Here is another of my favorite artworks at Crystal Bridges Museum in Bentonville. Title is "Little Joe With Cow". Artist is Yasuo Kuniyoshi. Besides being pleasing to my eye and soul, something about this piece helps me to feel hopeful that the art I'm creating is indeed art. It's on the wall in a museum, so it must be good art, right? (don't misunderstand, I absolutely think this is great art)There's always an inner struggle when making art, the question of the validity, purpose and finally outcome. Am I making art? Is it good enough? How much do I care about the answer to that question? And must I rely on others opinion to make it so?
For the most part, I shrug it off and just keep creating. I can't spend too much time thinking about what it is or isn't. I must do. If I'm to be honest, there are days when I wonder if I should have just stayed a plumber. I understand plumbing, how it works and doesn't work, and what needs to be done to put it all together. Pure and simple. Art, not so much. Here are my cows today, work is underway, not finished, not sure what is next. But, loving the process of putting it all together.
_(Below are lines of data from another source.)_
DFT results

Calculations on an O atom (neighbours Ga at 1.86 Å (which has 5 O), Zn at 2.08 Å (5 O), In at 2.25 Å (5 O); 3.36 Å from the defect) at an O vacancy holding one H (charge -1; as H on metal; the missing O was bonded to 3 In and 1 Ga; nearest metals Zn at 1.4 Å, In at 1.8 Å, In at 2.3 Å, Ga at 3.0 Å and Ga at 3.5 Å) in low-density amorphous structure of InGaZnO4 at 5.53 grams per cubic centimetre with r²SCAN ΔSCF (remark: not checked against measurements; a learned potential made the glass; metals trap two of the electrons, and in HSE06 such forms are almost never as stable as charge +1; includes a lasting rearrangement of the glass; without the cell's charged background, about 0.2 eV higher per unit of positive charge) yield an O 1s core-level shift (CLS) from the mean O binding energy in the pristine film of -1.27 eV.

Simulation summary

[v2-sregTM] orthorhombic vanadium diselenide (Cmce), 2D sheet, 2 layers: electron affinity = 5.43 eV
[GGA-PBEsol] IrSb2 (P21/c), (010) surface, 6.6 Å film: electron affinity = 4.51 eV
[r2SCAN+SOC] Ruddlesden-Popper Sr2TiO4 (I4/mmm), (100) surface, 5.8 Å film: electron affinity = 1.69 eV
[r2SCAN+D3(BJ)] (11-20) rhombohedral cadmium sulfide surface (R3m), 8.2 Å film: electron affinity = 4.11 eV [observed: CdS (P63mc): electron affinity = 4.5 eV]
[HSE] (110) tetragonal CuCaAs surface (I4_1md), 7.2 Å film: electron affinity = 3.39 eV
[r²SCAN] (100) orthorhombic SrO3 surface (Aea2), 17.6 Å film: electron affinity = 1.47 eV
[BEEF-vdW] monoclinic ZrCu2S3 (P2_1/m), 2D sheet, 3 layers: electron affinity = 4.95 eV
[HSE06+D3] monoclinic ruthenium diselenide (C2/m), 2D sheet, 3 layers: electron affinity = 4.27 eV
[r²SCAN] Pb5S2SeTe2 (C2/m), (010) surface, 8.7 Å film: electron affinity = 3.45 eV
[EV93] hexagonal LaHBr2 (P6_3/mmc), 2D sheet, 2 layers: electron affinity = 3.04 eV
[WC] lead hexafluorozirconate, (110)-oriented film, about 9 Å thick, with Br for the outermost F: electron affinity = 3.72 eV
[sX-LDA] AsP5 (Cm), sheet, 3 layers (remark: doubtful): electron affinity = 4.46 eV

Simulation summary

| compound | symmetry | system | method | result |
|---|---|---|---|---|
| fcc Ir | No. 225 | ε_biax = +3% in the (001) plane, all other strains zero | GGA-PBEsol | average nearest-neighbor distance 2.749 Å; shortest Ir–neighbor distance in the first coordination shell 2.749 Å; longest Ir–neighbour distance in the first coordination sphere 2.790 Å |
| InGaN2 | P-4m2 | +2% biaxial strain in the (110) plane, other dimensions held | GGA-PBEsol | average nearest-neighbor distance 2.043 Å; shortest Ga–neighbor distance in the first coordination shell 2.001 Å; longest Ga–neighbour distance in the first coordination sphere 2.001 Å |
| rock-salt MgSe | Fm-3m | +5.4% shear strain between [110] and [001] | GGA-PBEsol | average nearest-neighbor distance 2.725 Å; shortest Se–neighbor distance in the first coordination shell 2.725 Å; longest Se–neighbour distance in the first coordination sphere 2.726 Å |
| cubic BAs | - | ε_biax = +3% in the (001) plane, all other strains zero | GGA-PBEsol | average nearest-neighbor distance 2.109 Å; shortest As–neighbor distance in the first coordination shell 2.109 Å; longest As–neighbour distance in the first coordination sphere 2.109 Å |
| rock-salt SrTe | Fm-3m | +1.6% biaxial strain in the (001) plane, other dimensions held | GGA-PBEsol | average nearest-neighbor distance 3.307 Å; shortest Te–neighbor distance in the first coordination shell 3.307 Å; longest Te–neighbour distance in the first coordination sphere 3.360 Å |
| zinc-blende BP | - | -1.5% [110] uniaxial strain, lateral dimensions fixed | GGA-PBEsol | average nearest-neighbor distance 1.942 Å; shortest P–neighbor distance in the first coordination shell 1.942 Å; longest P–neighbour distance in the first coordination sphere 1.954 Å |
| InGaAs2 | No. 160 | lattice fixed to that of InGaP2 | GGA-PBEsol | average nearest-neighbor distance 2.408 Å; average As-site bond length (4 nearest neighbors) 2.455 Å |
| NiCuAl2 | P4/mmm | on the lattice of RuCuAl2 | GGA-PBEsol | average nearest-neighbor distance 2.556 Å; average Ni-site bond length (14 nearest neighbors) 2.723 Å |
| Li2CaPbO4 | No. 121 | lattice fixed to that of Li2CaGeO4 | GGA-PBEsol | average nearest-neighbor distance 1.946 Å; average Pb-site bond length (4 nearest neighbors) 2.047 Å |
| zinc-blende GaAs | F-43m | +1.5% shear strain between [110] and [001] | GGA-PBEsol | average nearest-neighbor distance 2.456 Å; shortest Ga–neighbor distance in the first coordination shell 2.456 Å; longest Ga–neighbour distance in the first coordination sphere 2.471 Å |
| MgAg | No. 221 | lattice fixed to that of YAg | GGA-PBEsol | average nearest-neighbor distance 3.104 Å; average Mg-site bond length (8 nearest neighbors) 3.104 Å |
| BeTaSi | No. 194 | lattice fixed to that of BeHfSi | GGA-PBEsol | average nearest-neighbor distance 2.339 Å; average Ta-site bond length (12 nearest neighbors) 2.762 Å |
| LuAuSn | No. 216 | lattice fixed to that of ScAuSn | GGA-PBEsol | average nearest-neighbor distance 2.780 Å; average Lu-site bond length (4 nearest neighbors) 2.780 Å |
| ZrS | No. 129 | applied [100]–[001] shear of +6.75% | GGA-PBEsol | average nearest-neighbor distance 2.576 Å; shortest Zr–neighbor distance in the first coordination shell 2.576 Å; longest Zr–neighbour distance in the first coordination sphere 2.775 Å |
| AgAl | P213 | on the lattice of PdAl | GGA-PBEsol | average nearest-neighbor distance 2.537 Å; average Ag-site bond length (13 nearest neighbors) 2.780 Å |
| SnS | No. 131 | lattice fixed to that of PtS | r²SCAN | average nearest-neighbor distance 2.322 Å; average Sn-site bond length (4 nearest neighbors) 2.322 Å |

At the GGA-PBEsol level, half-Heusler hafnium nickel tin shows a bulk modulus of 139 GPa.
First-principles data

Calculations on the (Sn_Si + V_O) complex in α-quartz SiO₂ in P3₂21, #154 (charge -1, spin 1/2, about C1 symmetry, nucleus: O with 1 Si at 1.57 Å and 1 Sn at 2.04 Å, 2.04 Å from the atom with the most spin) with PBEsol on HSE06 geometries yield an isotropic hyperfine parameter a for ¹⁷O of -115 MHz, a ¹⁷O anisotropic hfi parameter (A∥ − a)/2 of -14.0 MHz, an electric quadrupole interaction constant eQV_zz/h of O-17 of -3.96 MHz and an atomic spin population (Voronoi partitioning) of 0.104 electrons.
First-principles data

## Sn₂SiSe₂S₂ in Cm
GGA-PBEsol results
remark: doubtful: the cell and its end members may not have kept one structure
energy of mixing from Sn2SiSe4 and Sn2SiS4 in the Cm structure: -10.83 meV/atom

{"formula": "Ga3AsPSb", "sg": "No. 1", "xc": "PBEsol+D3", "energy of mixing from Ga3As2Sb and Ga3P2Sb in the Imm2 structure [meV/atom]": 1.605}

I'm rambling on now, was up until 4am reading and tossing and turning. I wonder how the creative process works for others. Anyone?
1 comment:
I think as artists, we are naturally sensitive and intuitive. This means we can see and feel life in ways some others haven't figured out yet - that's the gift. The other side is that we are also as susceptible to others' moods and thoughts, especially as women. So it can be easier to doubt ourselves when we can hear so loudly others' opinions. You're right. It doesn't matter. I think we need to respect ourselves and our visions and keep on creating.